In Version One, you tell the readers that Alice looks and acts like a mouse; in Version Two, you show her in mouselike terms: black eyes, quivering face, tiptoed stance, scritching sound.

Each version is serviceable enough, but each also comes with potential problems. In Version One, the description of Alice is accu­rate but perfunctory: timid, short, brown hair, small eyes. The passage picks up a little with the image of her "peeking" inside the doorway, then loses steam again with a plodding explanation: "thus giving her a chance to flee . . ." The readers can't really "see" Alice here. You are pausing to tell them something about Alice in order for the next part of the story to make more sense. When Alice finally walks into the party and hides behind a potted plant, the readers understand that she's doing this because she is timid and mouselike. This expla­nation is fine, for now; you have not necessarily made a mistake in telling the readers what Alice looks like. But if subsequent descrip­tions take the same form (Reginald was tall and grim and looked like a goose; Evelyn looked like a plucked chicken and had a tempera­ment to match), your prose is going to start seeming flat and exposi­tory. You're explaining too much up front, rather than letting the characters reveal themselves through their words and deeds. The readers will feel as if they're watching characters on a screen, or leafing through photographs of characters, rather than entering the story and inhabiting the characters' world.

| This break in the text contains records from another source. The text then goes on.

formula & symmetry & case & functional & computed width of the largest electronic gap close to E$_F$ [eV] & computed highest occupied to lowest unoccupied eigenvalue gap [eV] & observed \\
\hline
InGa$_3$GeO$_8$ & P1, triclinic & neutral O$_\text{i}$, 26-atom cell & LDA & 1.432 & 1.432 & - \\
KNaSb$_2$O$_6$ & R3, rhombohedral & - & HSE06@PBE & 4.204 & 4.204 & - \\
BaB6 & Pm-3m & Sr substituting for Ba, 1 in 4 & HSE & 0.287 & 0.287 & - \\
schafarzikite-type zinc antimonite & - & - & PBE0@PBE & 4.256 & 4.256 & - \\
rock-salt RbF & Fm-3m & - & r2SCAN0 & 8.564 & 8.564 & band gap = 10.4 eV \\
sulfur & P3$_2$21, trigonal & - & WC & 2.468 & 2.468 & S (Fddd): band gap = 2.65 eV (298 K) \\
Pb$_3$ZrTi$_2$O$_9$ & Pm, monoclinic & Sb$_\text{Pb}$ (4-fold site), 1 in 6 & GGA-PBE & 2.121 & 0.000 & - \\
β-potassium carbonate & - & - & LDA & 3.713 & 3.713 & - \\
6H-silicon carbide & - & Ga$_\text{Si}$ (site 1 of 3), 1 in 24 & LDA & 1.714 & 0.000 & undoped SiC (6H, P63mc): band gap = 3.03 eV \\
CdZrN$_2$ & R$\bar{3}$m, rhombohedral & C$_\text{N}$, 1 in 14 & GGA-PBEsol & 1.525 & 0.000 & - \\
Al$_2$TeSe & - & two-dimensional crystal & GGA-PBEsol & 1.479 & 1.479 & - \\
In2S3 & R-3c & - & r²SCAN & 1.292 & 1.292 & In2S3 (beta, tetragonal, I41/amd): band gap = 2.0 eV (single crystal, optical absorption) \\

In Version Two, on the other hand, you allow the readers into Alice's world. We can feel Alice's nervousness because of the motion and sound in the description: she darts and hovers and scritches and shrinks. Again, there is nothing wrong with this passage. In fact, it portrays Alice so vividly that we can easily imagine ourselves at the door of the party with her. The caution with this kind of showing is not to overdo it. Depending on what happens next in the story, you may be lingering too long at the door. Maybe Alice isn't the main character, and all this "showing" is taking the spotlight away from someone else who is more important. Besides, too much showing can start to seem self-conscious, as if you're brandishing your arsenal of similes and metaphors just for the heck of it. Your characters might even disappear in the process. Don't let your prose style overwhelm the story you want to tell.

Too much telling can flatten your story, too much showing can overwhelm it. What's a conscientious writer to do? A combination of showing and telling usually yields the best description:


Combination: Alice stood at the door of Everett's apart­ment with all the self-possession of a field mouse. Hands clasped at the waist, she stood on tiptoe and peered inside to see who she might know.
The reason the combination works so much better is that a little bit of telling makes the showing seem less labored. By coming right out with the mouse analogy at the beginning, you can give Alice's mouse­like qualities a more subtle turn; the phrase "all the self-possession of a field mouse" suggest lots of other mouselike qualities: skittishness, vigilance, furtiveness. You don't have to "show" every one of them. A couple of small touches—clasped hands, tiptoed stance—paints a nearly complete picture. Don't deny your readers the pleasure of filling in some details themselves.

Examine the work of your most cherished authors, and you will find that the show-tell combination permeates their best stories. To admonish writers to show and not tell is to rob them of the deep satisfaction of learning to balance these wonderful techniques.